> _TASK STATEMENT_: Below are the records; locate each line with the word "within" and copy it.

Collected data

1. orthorhombic CsCoAlF₆ (space group Imma): PBE+U max. atomic spin moment ms 2.810 μB
2. hexagonal TaNbN₂ (space group P6̄), biaxial ε∥ = -0.5%, (0001) plane: PBE (remark: doubtful) N(E) within ~0.4 eV of EF 0.138 states/eV per atom
3. trigonal BaCd₂P₂ (space group P3̄m1), biaxial ε∥ = +0.5%, (112̄0) plane: PBE0 computed bandgap 1.86 eV [expt.: unstrained BaCd2P2 (P-3m1): band gap 1.51 eV (extrapolated with Varshni's formula, for 0 K, by photoluminescence)]
4. orthorhombic InAuO (space group Cmme): LDA N(E) within ~0.4 eV of EF 0.145 states/eV per atom
5. Sr2ScTaO6 (space group Amm2), +3.6% shear strain between [001] and [100]: PBEsol (remark: doubtful: the cell may not be fully relaxed) average electron effective mass 0.44 m_e
6. TaTiPd2Si4 (space group Pm), at 2.5 GPa: r²SCAN N(E) within ~0.2 eV of EF 0.328 states/eV per atom
7. monoclinic LuScTa₂Se₈ (space group Cm), biaxial ε∥ = +1.5%, (010) plane: PBE longest Se bond length in the first coordination shell 2.912 Å, strain along the (010) plane normal -0.922 %
8. monoclinic ZnMnS₂ (space group Cm): PBEsol enthalpy of formation -0.66 eV per atom
9. cubic Li₈S₃O (space group Pm3̄m), biaxial ε∥ = +1.5%, (001) plane: PBEsol average electron effective mass 0.46 m_e
10. WMoSe₄, two-dimensional (2D) nanosheet: MACE-MPA-0 (machine-learned potential) lowest optical-branch frequency at the BZ center (negative for an imaginary mode) 103.7 cm-1
11. orthorhombic TaMoIrAg (space group Pmm2): rSCAN computed bandgap 0.00 eV
12. hcp Ag (space group P63/mmc): PBE lowest optical-branch frequency at the BZ center (negative for an imaginary mode) 63.64 cm-1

> _RESULT_:
2. hexagonal TaNbN₂ (space group P6̄), biaxial ε∥ = -0.5%, (0001) plane: PBE (remark: doubtful) N(E) within ~0.4 eV of EF 0.138 states/eV per atom
4. orthorhombic InAuO (space group Cmme): LDA N(E) within ~0.4 eV of EF 0.145 states/eV per atom
6. TaTiPd2Si4 (space group Pm), at 2.5 GPa: r²SCAN N(E) within ~0.2 eV of EF 0.328 states/eV per atom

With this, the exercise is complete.